Incorruptible commitment to justice

Queen Isabel, with great prudence, justice and fortitude, unified 27 separate kingdoms into one strong nation, Spain, leading her people from a state of extreme prostration to become a world power.  She was famous for her impartiality, making the weight of the law felt by all without distinction, and if necessary she herself faced those who at first refused to comply.
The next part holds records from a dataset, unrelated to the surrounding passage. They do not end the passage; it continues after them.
Relaxed structures: AgCdAlTe3

In AgCdAlTe3, one Cd atom in 6 was replaced by Na or Ga. All runs used one cell of 36 atoms, in which the atoms and the lattice relaxed.

AgCdAlTe3 (Cm), relaxed in r2SCAN:
{"group": "Cm", "cell": {"a": 14.909, "b": 4.452, "c": 6.473, "beta": 115.7}, "sites": [["Ag", "2a", 0.0004, 0, 0.9981], ["Al", "2a", 0.1601, 0.5, 0.6392], ["Cd", "2a", 0.3288, 0, 0.3231], ["Te", "2a", 0.0023, 0.5, 0.2547], ["Te", "2a", 0.1609, 0, 0.8799], ["Te", "2a", 0.3244, 0.5, 0.5869]]}

Na substituting for Cd in AgCdAlTe3 (Cm), 1 in 6, relaxed in r2SCAN:
36
Lattice="4.6938 6.5651 5.8763 -4.6938 6.5651 -5.8763 -5.6138 0 11.8728" pbc="T T T"
Te -3.206 6.59 -3.532
Cd -3.969 4.451 -1.903
Na -4.033 8.753 -1.704
Ag -0.023 4.397 0.006
Ag -0.023 13.11 0.006
Te -2.766 4.384 0.736
Te -2.647 8.753 0.903
Al -3.376 6.57 2.221
Al -3.376 10.937 2.221
Te 1.488 4.352 2.344
Te 1.482 8.753 2.445
Te -5.993 6.57 2.518
Cd 0.725 6.49 3.973
Cd -6.856 4.367 4.065
Cd -6.855 8.753 4.086
Te -2.265 2.188 4.383
Te -2.074 6.5 4.469
Te -2.074 11.007 4.469
Ag -2.823 8.753 5.866
Ag -2.798 0.047 6.018
Ag -2.798 4.329 6.018
Te -5.542 4.358 6.635
Te 1.928 6.558 6.612
Te -5.544 8.753 6.631
Al -6.266 6.547 8.037
Al 1.181 8.753 8.031
Al -6.266 10.96 8.037
Al -6.239 2.188 8.074
Te -1.423 8.753 8.304
Te -1.299 4.372 8.394
Cd -2.162 6.574 9.942
Te -4.955 2.188 10.331
Te -4.962 6.569 10.3
Te -4.962 10.938 10.3
Ag -5.57 8.753 11.902
Te -0.848 6.583 12.511

Na substituting for Cd in AgCdAlTe3 (Cm), 1 in 6, relaxed in PBEsol:
36
Lattice="4.6572 6.5154 5.8166 -4.6572 6.5154 -5.8166 -5.5374 0 11.7261" pbc="T T T"
Te -3.21 6.553 -3.519
Cd -3.938 4.425 -1.897
Na -3.981 8.687 -1.65
Ag -0.033 4.363 -0.005
Te -2.72 4.353 0.697
Te -2.569 8.687 0.907
Al -3.335 6.514 2.2
Al -3.335 10.86 2.2
Te 1.447 4.306 2.298
Te 1.445 8.687 2.409
Te -5.954 6.524 2.465
Cd 0.719 6.434 3.919
Cd -6.782 4.337 4.007
Cd -6.782 8.687 4.033
Te -2.232 2.172 4.344
Te -2.044 6.444 4.451
Te -2.044 10.931 4.451
Ag 4.625 6.496 5.812
Ag -2.776 8.687 5.792
Ag -2.76 0.054 5.948
Ag -2.76 4.289 5.948
Te -5.454 4.325 6.529
Te 1.938 6.506 6.514
Te -5.448 8.687 6.526
Al -6.191 6.498 7.928
Al 1.182 8.687 7.932
Al -6.164 2.172 7.97
Te -1.421 8.687 8.195
Te -1.297 4.335 8.282
Cd -2.125 6.522 9.823
Te -4.891 2.172 10.233
Te -4.898 6.518 10.198
Te -4.898 10.856 10.198
Ag -5.474 8.687 11.75
Te -0.797 6.534 12.346
Al -1.534 4.361 13.745

Na substituting for Cd in AgCdAlTe3 (Cm), 1 in 6, relaxed in HSE06:
36
Lattice="4.6973 6.567 5.8841 -4.6973 6.567 -5.8841 -5.6223 0 11.8919" pbc="T T T"
Te -3.199 6.587 -3.533
Cd -3.97 4.451 -1.906
Na -4.032 8.756 -1.708
Ag -0.022 4.396 0.011
Ag -0.022 13.116 0.011
Te -2.778 4.386 0.743
Te -2.662 8.756 0.914
Al -3.384 6.57 2.226
Al -3.384 10.942 2.226
Te 1.498 4.358 2.351
Te -5.996 6.572 2.528
Te 1.49 8.756 2.452
Cd 0.728 6.494 3.978
Cd -6.866 4.369 4.072
Cd -6.862 8.756 4.095
Te -2.268 2.189 4.379
Te -2.073 6.501 4.464
Te -2.073 11.011 4.464
Ag -2.826 8.756 5.885
Ag -2.804 0.046 6.029
Ag -2.804 4.332 6.029
Te -5.558 4.358 6.648
Te 1.919 6.559 6.627
Te -5.56 8.756 6.647
Al 1.179 8.756 8.041
Al -6.246 2.189 8.087
Al -6.271 6.547 8.051
Al -6.271 10.965 8.051
Te -1.419 8.756 8.324
Te -1.298 4.373 8.412
Cd -2.169 6.576 9.956
Te -4.958 2.189 10.335
Te -4.967 6.571 10.305
Te -4.967 10.941 10.305
Ag -5.588 8.756 11.923
Te -0.861 6.587 12.532

Ga substituting for Cd in AgCdAlTe3 (Cm), 1 in 6, spin-polarized, relaxed in r2SCAN:
36
Lattice="4.6867 6.662 5.8223 -4.6867 6.662 -5.8223 -5.5421 0 11.7132" pbc="T T T"
Te -3.21 6.711 -3.411
Cd -4.01 4.461 -1.882
Ga -4.016 8.883 -1.858
Ag -0.016 0.009 0.026
Ag -0.016 4.433 0.026
Ag -0.023 8.883 0.011
Te -2.742 4.447 0.707
Te -2.732 8.883 0.737
Al -3.415 2.221 2.101
Al -3.381 6.662 2.142
Al -3.381 11.104 2.142
Te 1.477 4.392 2.411
Te 1.472 8.883 2.406
Te -5.978 6.664 2.451
Cd 0.677 6.642 3.941
Cd -6.789 4.442 3.992
Cd -6.786 8.883 3.996
Te -2.085 2.221 4.316
Te -2.096 6.643 4.378
Te -2.096 11.123 4.378
Ag -2.763 0.033 5.879
Ag -2.763 4.408 5.879
Ag -2.776 8.883 5.851
Te 1.945 6.656 6.529
Te -5.494 4.434 6.562
Te -5.495 8.883 6.565
Al -6.159 2.221 7.975
Al -6.15 6.663 7.972
Al -6.15 11.102 7.972
Te -1.292 4.439 8.273
Te -1.32 8.883 8.256
Cd -2.103 6.662 9.814
Te -4.877 2.221 10.215
Te -4.881 6.655 10.223
Te -4.881 11.11 10.223
Te -0.808 6.669 12.384

Ga substituting for Cd in AgCdAlTe3 (Cm), 1 in 6, spin-polarized, relaxed in PBEsol:
36
Lattice="4.6423 6.6593 5.7176 -4.6423 6.6593 -5.7176 -5.4738 0 11.49" pbc="T T T"
Ag -4.634 6.674 -5.677
Te -3.194 6.717 -3.321
Cd -3.963 4.44 -1.857
Ga -4.023 8.879 -1.845
Ag 0.008 4.425 0.04
Ag -7.364 6.65 0.021
Ag -0.055 8.879 -0.02
Te -2.726 8.879 0.644
Te -2.678 4.434 0.678
Al -3.368 2.22 2.06
Al -3.356 6.65 2.064
Al -3.356 11.108 2.064
Te 1.435 8.879 2.328
Te 1.449 4.382 2.397
Te -5.948 6.656 2.389
Cd -6.709 4.435 3.915
Cd 0.679 6.659 3.86
Cd -6.71 8.879 3.909
Te -2.082 2.22 4.315
Te -2.07 6.667 4.303
Te -2.07 11.091 4.303
Ag -2.722 4.449 5.738
Ag -2.75 8.879 5.738
Te -5.396 4.432 6.429
Te 1.964 6.665 6.396
Te -5.415 8.879 6.437
Al -6.076 2.22 7.815
Al -6.064 6.658 7.827
Al -6.064 11.101 7.827
Te -1.306 4.443 8.107
Te -1.317 8.879 8.096
Cd -2.067 6.664 9.633
Te -4.817 2.22 10.069
Te -4.814 6.646 10.089
Te -4.814 11.112 10.089
Te -0.754 6.667 12.146

Ga substituting for Cd in AgCdAlTe3 (Cm), 1 in 6, spin-polarized, relaxed in HSE06:
36
Lattice="4.6924 6.6649 5.8319 -4.6924 6.6649 -5.8319 -5.5495 0 11.733" pbc="T T T"
Te -3.205 6.712 -3.413
Cd -4.011 4.463 -1.883
Ga -4.024 8.887 -1.864
Ag -0.017 0.008 0.021
Ag -0.017 4.436 0.021
Ag -0.022 8.887 0.012
Te -2.755 4.448 0.715
Te -2.745 8.887 0.745
Al -3.425 2.222 2.105
Al -3.385 6.665 2.147
Al -3.385 11.108 2.147
Te 1.487 4.397 2.418
Te 1.481 8.887 2.418
Te -5.978 6.667 2.463
Cd 0.681 6.645 3.949
Cd -6.796 4.443 3.998
Cd -6.793 8.887 4.002
Te -2.093 2.222 4.314
Te -2.094 6.645 4.375
Te -2.094 11.128 4.375
Ag -2.765 0.029 5.892
Ag -2.765 4.414 5.892
Ag -2.783 8.887 5.858
Te 1.938 6.66 6.546
Te -5.511 4.435 6.578
Te -5.515 8.887 6.58
Al -6.167 2.222 7.99
Al -6.157 6.665 7.985
Al -6.157 11.108 7.985
Te -1.286 4.441 8.295
Te -1.319 8.887 8.274
Cd -2.104 6.665 9.83
Te -4.88 2.222 10.221
Te -4.885 6.66 10.228
Te -4.885 11.113 10.228
Te -0.819 6.673 12.409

In one famous case Queen Isabel sent judges to investigate the disappearance of a man, following petitions from his poor wife.  The judges discovered that Alvar Yañez had had a nobleman murdered then made over all the property of the victim to himself.  Yañez then killed the notary who had verified the documentation.  It was this notary’s wife who had petitioned Queen Isabel.  Yañez was condemned to death, but to spare his life he offered a bribe of 40,000 doblas in gold, which was an incredible amount of money.  Some of Isabel’s advisors suggested she commute his sentence and take the money (needed for the war in Granada).  Isabel refused, saying that justice had to be the same for all: the powerful and the weak, the rich and the poor, the high and the low.  Isabel ordered that Yañez’s ill-gotten gains be used for the support of the children of the murdered man.  Isabel could not be bought.

When Queen Isabel acceded to the throne in 1474 her country was in disorder and the royal court one of the more corrupt in Europe.  Everywhere was dangerous: the countryside and the cities groaned with victims of violent crime and under corruption of the civil powers.  But by her implacable campaign for justice the kingdoms were brought to order and peace with astonishing rapidity.